Business

COLLEGE HELPER

More than five million families could be in line for additional financial help with their college bills – and 600,000 households might get their first taste of tuition helper – if two bills passed by Congress are signed into law by President Bush.

The bills, which could give college students an additional $8,000 in college aid over a four-year period, would raise the amount of money each student can receive under the 25-year-old Pell Grant program.

More than 500,000 households in New York and New Jersey receive the grants.

“We want to get something done,” a spokeswoman for Rep. George Miller (D-Calif.), the chairman of the House Committee on Education and Labor, told The Post. “We are ready to work with the administration.

The planned increase in the Pell Grants is “the single largest investment in college education since the GI Bill,” Miller said in a statement posted on his Web site.

Supporters of bigger Pell Grants complain the federal program has not kept pace with inflation. For example, in 1979 the maximum Pell Grant covered 99 percent of the average price of tuition, fees and room and board at a public two-year institution. Today the maximum grant covers 62 percent, according to the Washington, D.C.-based American Council on Education.

The move in Congress to increase aid, however, is expected to run into trouble at the White House.

The administration, which says it wants more help for needy students, claims lawmakers are loading up the Pell Grant bills with pork. They are not now specifically earmarked for the poor and are too costly, the Bush administration says.

The Pell Grant now has an annual maximum grant level of $4,310. Under the pending House bill, the maximum Pell Grant benefit would rise to $4,700 next year and gradually step up to $5,200 by 2011. The Senate’s version of the Pell Grant increase, which was passed without a negative vote, is more generous than the House bill. It would increase the maximum grant to $4,800 next year and $6,310 by the year 2011. These increases, if enacted into law, would add an additional $2,600 to $5,000 of aid to someone receiving four years of maximum Pell Grant help.
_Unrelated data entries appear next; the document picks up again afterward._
Calculated properties

[r2SCAN with HSE06 band edges] 3C-SiC (F-43m), interstitial Pt (remark: a lower state may be missing): 0–0 transition energy for electron capture starting from charge state +2 = 1.30 eV, relaxation energy for electron capture in charge state +2 = 0.55 eV, mean phonon energy ħω for electron capture at q = +2 = 66 meV, classical barrier for nonradiative electron capture in the +2 charge state = 0.26 eV, FWHM at 300 K of the luminescence from electron capture by a centre of charge +2 = 0.48 eV
[r2SCAN with HSE06 band edges] ferroelectric LiNbO3, substitutional Mo impurity at the Li site (remark: an unsure finite-size correction): ZPL energy for hole capture by the +4 charge state = 2.70 eV, lattice reorganization energy λ (h⁺ capture, initial q = +4) = 1.02 eV, mean phonon energy of the q → q + 1 hole-capture transition with q = +4 = 72 meV, lower-bound estimate of the Huang–Rhys parameter S for hole trapping in charge state +4 = 14.2, ΔEb (classical, nonradiative hole capture, q = +4) = 0.69 eV, PL band width W(300 K) for hole capture by the +4 state = 0.68 eV
[r2SCAN+rVV10 with HSE06 band edges] B3 AlSb, P in an interstitial position (remark: a lower state may be missing; a charge may not be stable): 0–0 transition energy for electron capture starting from charge state 0 = 1.02 eV, relaxation energy for electron capture in charge state 0 = 0.19 eV, mean phonon energy ħω for electron capture at q = 0 = 31 meV, lower bound on the Huang–Rhys factor S for electron capture in charge state 0 = 6.1, classical barrier for nonradiative electron capture in the 0 charge state = 0.91 eV, FWHM at 300 K of the luminescence from electron capture by a centre of charge 0 = 0.25 eV
[DD-RSH-CAM] 2H-MoSe2, substitutional La impurity at the Mo site (remark: the carriers may be the host's own; not converged with the cell's size; this method missed its lab check on levels): 0–0 transition energy for electron capture starting from charge state 0 = 0.98 eV, relaxation energy for electron capture in charge state 0 = 0.03 eV, PL band maximum ħω_max for radiative capture of a CBM electron in charge state 0 = 0.95 eV, FWHM at 300 K of the luminescence from electron capture by a centre of charge 0 = 0.09 eV
[r2SCAN with HSE06 band edges] YAG (Y3Al5O12) (Ia-3d), interstitial As (remark: a lower state may be missing; an unsure finite-size correction): 0–0 transition energy for electron capture starting from charge state +5 = 4.40 eV, relaxation energy for electron capture in charge state +5 = 2.54 eV, mean phonon energy ħω for electron capture at q = +5 = 53 meV, classical barrier for nonradiative electron capture in the +5 charge state = 0.34 eV, FWHM at 300 K of the luminescence from electron capture by a centre of charge +5 = 0.98 eV
[r2SCAN with HSE06 band edges + a polaron self-interaction correction] HfZrO4 (P-1), La on Zr's site, an ordered alloy (remark: a charge may not be stable; this method missed its lab check on levels): 0–0 transition energy for electron capture starting from charge state 0 = 4.37 eV, relaxation energy for electron capture in charge state 0 = 1.23 eV, mean phonon energy ħω for electron capture at q = 0 = 67 meV, lower bound on the Huang–Rhys factor S for electron capture in charge state 0 = 18.3, classical barrier for nonradiative electron capture in the 0 charge state = 2.01 eV, FWHM at 300 K of the luminescence from electron capture by a centre of charge 0 = 0.73 eV
[HSE06] monoclinic ordered Ga0.125Al0.875N (Cm), substitutional Be impurity at the Ga site, chemically ordered alloy (remark: not checked against measurements): 0–0 transition energy for electron capture starting from charge state 0 = 4.20 eV, relaxation energy for electron capture in charge state 0 = 1.17 eV, mean phonon energy ħω for electron capture at q = 0 = 64 meV, lower bound on the Huang–Rhys factor S for electron capture in charge state 0 = 18.4, classical barrier for nonradiative electron capture in the 0 charge state = 1.95 eV, PL band maximum ħω_max for radiative capture of a CBM electron in charge state 0 = 3.03 eV
[r2SCAN+rVV10 with HSE06 band edges] 2H-MoS2, substitutional Mg impurity at the Mo site: ZPL energy for hole capture by the -2 charge state = 0.92 eV, lattice reorganization energy λ (h⁺ capture, initial q = -2) = 0.03 eV, PL band width W(300 K) for hole capture by the -2 state = 0.10 eV
[r2SCAN with HSE06 band edges] ferroelectric orthorhombic ZrO2, substitutional As impurity at the O site, at the 4a Wyckoff position with 3 Zr + 1 O neighbours, average distance 2.23 Å (remark: a charge may not be stable; this method missed its lab check on levels): ZPL energy for hole capture by the -1 charge state = 3.24 eV, lattice reorganization energy λ (h⁺ capture, initial q = -1) = 0.81 eV, mean phonon energy of the q → q + 1 hole-capture transition with q = -1 = 58 meV, lower-bound estimate of the Huang–Rhys parameter S for hole trapping in charge state -1 = 14.0, ΔEb (classical, nonradiative hole capture, q = -1) = 1.81 eV, PL band width W(300 K) for hole capture by the -1 state = 0.57 eV
[HSE06] C-type Y2O3, N in an interstitial position (remark: a lower state may be missing; this method missed its lab check on levels): ZPL energy for hole capture by the -1 charge state = 3.00 eV, lattice reorganization energy λ (h⁺ capture, initial q = -1) = 1.47 eV, mean phonon energy of the q → q + 1 hole-capture transition with q = -1 = 77 meV, lower-bound estimate of the Huang–Rhys parameter S for hole trapping in charge state -1 = 19.1, ΔEb (classical, nonradiative hole capture, q = -1) = 0.40 eV, emission peak energy for radiative hole capture in charge state -1 = 1.53 eV
[r2SCAN with HSE06 band edges + a polaron self-interaction correction] alpha-AlF3 (R-3c), substitutional Y impurity at the Al site: 0–0 transition energy for electron capture starting from charge state +1 = 8.60 eV, relaxation energy for electron capture in charge state +1 = 2.48 eV, mean phonon energy ħω for electron capture at q = +1 = 62 meV, lower bound on the Huang–Rhys factor S for electron capture in charge state +1 = 39.8, classical barrier for nonradiative electron capture in the +1 charge state = 3.77 eV, FWHM at 300 K of the luminescence from electron capture by a centre of charge +1 = 1.01 eV
[DD-RSH-CAM] wurtzite GaN (P63mc), substitutional Ta impurity at the Ga site: ZPL energy for hole capture by the +1 charge state = 3.39 eV, lattice reorganization energy λ (h⁺ capture, initial q = +1) = 0.66 eV, mean phonon energy of the q → q + 1 hole-capture transition with q = +1 = 85 meV, lower-bound estimate of the Huang–Rhys parameter S for hole trapping in charge state +1 = 7.7, ΔEb (classical, nonradiative hole capture, q = +1) = 2.83 eV, emission peak energy for radiative hole capture in charge state +1 = 2.73 eV
[r2SCAN with HSE06 band edges] zincblende CdS (F-43m), C in an interstitial position (remark: a lower state may be missing; an unsure finite-size correction): 0–0 transition energy for electron capture starting from charge state +3 = 1.27 eV, relaxation energy for electron capture in charge state +3 = 1.36 eV
[HSE06] MgAl2O4 spinel (Fd-3m), interstitial N (remark: a lower state may be missing; this method missed its lab check on levels): ZPL energy for hole capture by the -1 charge state = 3.76 eV, lattice reorganization energy λ (h⁺ capture, initial q = -1) = 1.75 eV, mean phonon energy of the q → q + 1 hole-capture transition with q = -1 = 86 meV, lower-bound estimate of the Huang–Rhys parameter S for hole trapping in charge state -1 = 20.2, ΔEb (classical, nonradiative hole capture, q = -1) = 0.58 eV, emission peak energy for radiative hole capture in charge state -1 = 2.01 eV
[DD-RSH-CAM] B-Nb2O5 (C2/c), interstitial B (remark: a lower state may be missing; this method missed its lab check on levels): ZPL energy for hole capture by the +2 charge state = 3.88 eV, lattice reorganization energy λ (h⁺ capture, initial q = +2) = 0.92 eV, mean phonon energy of the q → q + 1 hole-capture transition with q = +2 = 96 meV, lower-bound estimate of the Huang–Rhys parameter S for hole trapping in charge state +2 = 9.7, ΔEb (classical, nonradiative hole capture, q = +2) = 2.36 eV, emission peak energy for radiative hole capture in charge state +2 = 2.95 eV
[r2SCAN with HSE06 band edges] orthorhombic HfO2 (Pca21), substitutional S impurity at the O site, at the 4a Wyckoff position with 3 Hf + 1 O neighbours, average distance 2.21 Å: 0–0 transition energy for electron capture starting from charge state +2 = 3.99 eV, relaxation energy for electron capture in charge state +2 = 2.84 eV, mean phonon energy ħω for electron capture at q = +2 = 47 meV, lower bound on the Huang–Rhys factor S for electron capture in charge state +2 = 60.2, classical barrier for nonradiative electron capture in the +2 charge state = 0.12 eV, FWHM at 300 K of the luminescence from electron capture by a centre of charge +2 = 1.01 eV
[HSE06] beta-Si3N4, Au in an interstitial position (remark: a lower state may be missing; a charge may not be stable; this method missed its lab check on levels): ZPL energy for hole capture by the 0 charge state = 3.30 eV, lattice reorganization energy λ (h⁺ capture, initial q = 0) = 0.88 eV, mean phonon energy of the q → q + 1 hole-capture transition with q = 0 = 73 meV, lower-bound estimate of the Huang–Rhys parameter S for hole trapping in charge state 0 = 12.1, ΔEb (classical, nonradiative hole capture, q = 0) = 1.66 eV, emission peak energy for radiative hole capture in charge state 0 = 2.42 eV
[HSE06] zincblende GaSb (F-43m), Ni in an interstitial position (remark: an unsure finite-size correction; a lower state may be missing; this method missed its lab check on levels): 0–0 transition energy for electron capture starting from charge state +1 = 0.59 eV, relaxation energy for electron capture in charge state +1 = 0.14 eV, mean phonon energy ħω for electron capture at q = +1 = 21 meV, lower bound on the Huang–Rhys factor S for electron capture in charge state +1 = 6.5, classical barrier for nonradiative electron capture in the +1 charge state = 0.37 eV, PL band maximum ħω_max for radiative capture of a CBM electron in charge state +1 = 0.45 eV
[r2SCAN with HSE06 band edges] orthorhombic Si2ON2 (Cmc21), substitutional C impurity at the Si site (remark: an unsure finite-size correction): ZPL energy for hole capture by the -2 charge state = 5.12 eV, lattice reorganization energy λ (h⁺ capture, initial q = -2) = 2.08 eV, mean phonon energy of the q → q + 1 hole-capture transition with q = -2 = 84 meV, lower-bound estimate of the Huang–Rhys parameter S for hole trapping in charge state -2 = 24.8, ΔEb (classical, nonradiative hole capture, q = -2) = 1.11 eV, PL band width W(300 K) for hole capture by the -2 state = 1.02 eV
[DD-RSH-CAM] CuAu-ordered Ga0.5Al0.5As (P-4m2), substitutional Cu impurity at the Al site, chemically ordered alloy (remark: may be too deep; this method missed its lab check on levels): 0–0 transition energy for electron capture starting from charge state -1 = 0.72 eV, relaxation energy for electron capture in charge state -1 = 0.14 eV, mean phonon energy ħω for electron capture at q = -1 = 26 meV, lower bound on the Huang–Rhys factor S for electron capture in charge state -1 = 5.5, classical barrier for nonradiative electron capture in the -1 charge state = 0.59 eV, PL band maximum ħω_max for radiative capture of a CBM electron in charge state -1 = 0.58 eV
[HSE06] zinc-blende GeSi (F-43m), Se on Ge's site: 0–0 transition energy for electron capture starting from charge state +2 = 0.68 eV
[DD-RSH-CAM] alpha-Al2O3 (R-3c), substitutional Ru impurity at the Al site: ZPL energy for hole capture by the -1 charge state = 5.54 eV, lattice reorganization energy λ (h⁺ capture, initial q = -1) = 1.14 eV, mean phonon energy of the q → q + 1 hole-capture transition with q = -1 = 93 meV, lower-bound estimate of the Huang–Rhys parameter S for hole trapping in charge state -1 = 12.2, ΔEb (classical, nonradiative hole capture, q = -1) = 4.26 eV, emission peak energy for radiative hole capture in charge state -1 = 4.40 eV
[HSE06] tetragonal perovskite BaTiO3, substitutional Cl impurity at the O site, substitutional site 1b, coordination number 2 with Ti ligands, mean bond length at the site 2.05 Å (remark: the perfect host is probably unstable at 0 K; this method missed its lab check on levels): ZPL energy for hole capture by the 0 charge state = 3.18 eV, lattice reorganization energy λ (h⁺ capture, initial q = 0) = 0.77 eV, mean phonon energy of the q → q + 1 hole-capture transition with q = 0 = 79 meV, lower-bound estimate of the Huang–Rhys parameter S for hole trapping in charge state 0 = 9.8, ΔEb (classical, nonradiative hole capture, q = 0) = 1.89 eV, emission peak energy for radiative hole capture in charge state 0 = 2.41 eV
[HSE06] tungstenite (WS2) (P63/mmc), P in an interstitial position (remark: a lower state may be missing; this method missed its lab check on levels): 0–0 transition energy for electron capture starting from charge state 0 = 1.44 eV, relaxation energy for electron capture in charge state 0 = 0.08 eV, mean phonon energy ħω for electron capture at q = 0 = 40 meV, lower bound on the Huang–Rhys factor S for electron capture in charge state 0 = 2.0, classical barrier for nonradiative electron capture in the 0 charge state = 5.94 eV, PL band maximum ħω_max for radiative capture of a CBM electron in charge state 0 = 1.36 eV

Income levels of eligible families would also rise.

In 1972, Pell grants were originally designed to help college or vocational school students from low-income households. Generally, the grants go to families with annual incomes of $20,000 or less, although those with incomes of up to $50,000 may be eligible under limited circumstances for some money.

About 390,000 New York households and 117,000 New Jersey households receive some Pell Grant money, according to the latest U.S Department of Education numbers.

Miller, in a reply to a question sent through e-mail, said, “It’s unfortunate the president would let a veto stand between millions of students and the college financial aid they so urgently need.”